No-Show: There's An Odor Emanating from Freedom Industries, and It's Not Licorice

Abby Zimet

Almost exactly a month after his company's chemical spill poisoned the water of 300,000 West Virginians, the ever-admirable president of Freedom Industries failed to show up - or even respond to the invite - at a hearing held by a House committee in the state's capitol to hear testimony from state health officials and answer angry residents' unanswered questions. Their key one - Is our water safe? - never got a firm answer from the assembled experts, who endlessly fudged on just what "safe" means. A typical response came from Dr.

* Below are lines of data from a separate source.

DFT results

reactant complex of the gas-phase reaction MoO2Br2 + Si(OH)2(OSiH3)2 → MoO2(OSi(OH)(OSiH3)2)Br + HBr, singlet; second reactant: a molecular model of a geminal silanol; surface modeled: silica
functional: ωB97X-D3(BJ)
d(H–Br) for the bond formed by the reaction: 2.69 angstrom
Mayer bond order for the hydrogen–bromine bond established in the course of the reaction: 0.00

gaseous TeCl(OH)
functional: PBE0-D3(BJ)
R(Te-Cl), central atom-ligand: 2.330 angstrom
R(Te-O), central atom-ligand: 1.942 angstrom
q(Te) of the central atom, IAO: 0.73 e
net atomic charge of the central tellurium atom by Bader partitioning: 1.01 e

bare Ru(0001), bis(ethylcyclopentadienyl)ruthenium adsorbed on a full inhibitor layer of 2,2,6,6-tetramethyl-3,5-heptanedione (enol) (bound by Hthd → C11H19O2* + ½ H2; 1.9 per nm²), 1.57 nm² cell
functional: optB88-vdW//r2SCAN+rVV10
remark: not checked against measurements
ΔE_ads for the molecularly adsorbed state (negative = stable): -0.81 eV

body-centered cubic K, structure optimized with r2SCAN
functional: hybrid DFT (HSE06)
mean Fermi velocity vF: 9.05 ×10⁵ m/s

gaseous CrI3⁻, quintet, anion of: chromium triiodide
functional: ωB97X-D3(BJ)
Cr partial atomic charge (Hirshfeld): 0.24 e
Hirshfeld q_min(I): -0.42 e
max. Hirshfeld charge on one I atom: -0.41 e
Cr Hirshfeld spin population: 3.81
least positive Hirshfeld spin population of any iodine atom: 0.06
highest I Hirshfeld spin population: 0.07

low-density amorphous structure of InGaZnO₄ at 5.24 grams per cubic centimetre, O atom (bonded to 2 In and 1 Zn; 3.18 Å from the defect) at interstitial H (charge -1; as H on metal; nearest metals Zn at 1.6 Å, Zn at 2.6 Å, Ga at 2.7 Å, Zn at 3.1 Å and In at 3.1 Å)
functional: DFT (r2SCAN)
remark: not checked against measurements; a learned potential made the glass; usually not the lowest form at this charge; without the cell's charged background, about 0.2 eV higher per unit of positive charge; with the core hole its sign may differ
initial-state O 1s core-level binding energy shift relative to the O average in the defect-free film: -0.77 eV
O 1s binding energy shift in the initial-state approximation, relative to the same atom without the defect: -0.05 eV

the Σ51 (551)[1-10] symmetric tilt grain boundary in rock-salt MgO
functional: DFT-PBEsol
remark: not checked against measurements; a lower structure may exist
grain-boundary energy, γGB: 1.800 J/m^2

Ge-doped InP (F-43m, 6.25% of P sites substituted, 1.2×10²¹ cm⁻³), without spin-orbit coupling, r2SCAN+rVV10 cell size and shape kept as before doping, periodically spaced neutral dopants
functional: TASK on r2SCAN geometries
remark: not checked against measurements
dopant scattering strength for holes 0.25 eV from the band edge at scattering vector 0.76 Å⁻¹, as rms matrix element times cell volume: 170 eV Å³

zinc-blende Si₀.₅Ge₀.₅ (space group F-43m, #216), Fe interstitial defect, an ordered alloy, charge +1, spin 3/2, about C3v symmetry, nucleus: Fe with 4 Si at 2.45 to 2.50 Å and 6 Ge at 2.77 to 2.85 Å, part of the defect and with the most spin
functional: hybrid DFT (HSE06)
atomic spin population (Voronoi partitioning): 2.813 electrons
integrated s spin density inside the atomic PAW sphere: 0.017 electrons
p contribution to the site's PAW-sphere spin magnetisation: 0.016 electrons
atomic d spin population ρd (PAW sphere): 2.732 electrons

reaction SnCl₂(OH₂)(g) + e⁻ → SnCl₂⁻(g) + H₂O⁺(g) + e⁻
functional: B2GP-PLYP-D3(BJ)//ωB97X-D3(BJ)
remark: not checked against measurements
Eth (thermochemical, 0 K): 11.53 eV

O vacancy near the interface of amorphous Al₂O₃ on the (001) surface of bixbyite In₂O₃, 0.1 Å into the bixbyite In2O3 from interface 2, total charge 0, reaction: the O vacancy + H2 → 2 H on its cations
functional: HISS
remark: one path at one site in one model; may include a change elsewhere in the stack; not checked against measurements
ΔEIS vs. neutral site + H₂(g): 0.92 eV
energy of the reaction-path end point relative to the neutral site and H₂ at infinite separation: 0.34 eV

isolated neutral Br–Xe diatomic system, lowest-energy state found, classical scattering from the repulsive branch, as a function of c.m. collision energy
functional: scalar-relativistic ωB97M-V
remark: not checked against measurements
transport cross section at 100 eV: 5.61 Å²
transport cross section at 300 eV: 3.40 Å²
transport cross section at 1000 eV: 1.83 Å²
transport cross section at 3000 eV: 0.953 Å²

vacant O site near the boundary between non-crystalline HfO₂ and non-crystalline Al₂O₃, 0.9 Å into the amorphous Al2O3 from interface 1, total charge +1, reaction: H in the O vacancy → the vacancy + H on a nearby anion
functional: DFT (r2SCAN)
remark: one path at one site in one model; the products have a lower arrangement; only H's modes are counted; not checked against measurements
ZPE(TS) − ZPE(initial state), H isotope: -0.036 eV
zero-point correction to the forward migration or reaction barrier for ²H: -0.025 eV
zero-point shift of the backward barrier, protium: -0.150 eV
ΔZPE of the reverse barrier with deuterium: -0.106 eV
zero-point energy contribution to ΔE of reaction, with hydrogen: 0.114 eV
ZPE correction to the reaction energy (D): 0.081 eV

ordered PbZr₀.₅Ti₀.₅O₃ (space group R3m, #160), As atom occupying a Zr lattice site
functional: hybrid DFT (HSE06)
d_min(As–O), q = +1: 1.78 angstrom
off-center displacement of As (charge state +1): 0.26 angstrom
d_min(As–O), q = -1: 1.79 angstrom
off-center displacement of As (charge state -1): 0.33 angstrom

a shorted capacitor of wurtzite Al0.67Sc0.33N (0001) between Zr-ended ZrN(111) electrodes, 8 cation planes thick, ordered alloy with zigzag chains of the rarer cation, rock-salt ZrN strained to fit the film, abrupt single-domain model
functional: r2SCAN+rVV10
remark: this method missed its lab check; includes any change in the interface's bonding
switching-induced shift of the electron injection barrier (P away from minus toward the electrode): 0.44 eV
change in electron Schottky barrier height on polarization reversal, scaled to a thick film (P away from minus toward the electrode): 0.45 eV
effective screening length λ_eff: 0.019 angstrom

Cl/W₂N(001) (single adatom, clean surface, tetragonal β-Mo₂N structure type)
functional: RPBE
remark: not checked against measurements; the surface is metastable, as it has a lower form
ΔE_ads from the free atom (negative = exothermic): -3.800 eV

Letiticia E. Tierney, commissioner of the state Bureau of Public Health, who said the water met current standards but "everybody has a different definition of safe," noting, for instance, that some West Virginians think it's safe to jump more than 800 feet off a bridge each year on Bridge Day, and what's up with that? Freedom's missing-in-action president Gary Southern would have likely felt right at home amidst such prevarications, but he was evidently too busy hiding his "trade secrets," declining to tell residents anything about a second chemical that spilled, and working on the company's bankruptcy claim, quickly filed to shield them from the many lawsuits expected. Anyway, Southern has not done well with the public: Witness his press conference after the disaster, when he complained he was tired from his "long day" and then, in an act of perfect corporate obliviousness, blithely swigged some nice clean cold water, not seeming to realize he'd just trashed the nice clean cold water of hundreds of thousands of people who now, some pissed, were dreaming of pitchforks. Come to think on it, it's probably just as well he didn't show.

"(Gary Southern) chose not to be here today to answer for what his company has done to the people of West Virginia...(His) decision not to testify today compounds its gross misconduct, and is an absolute affront to every person impacted by its spill."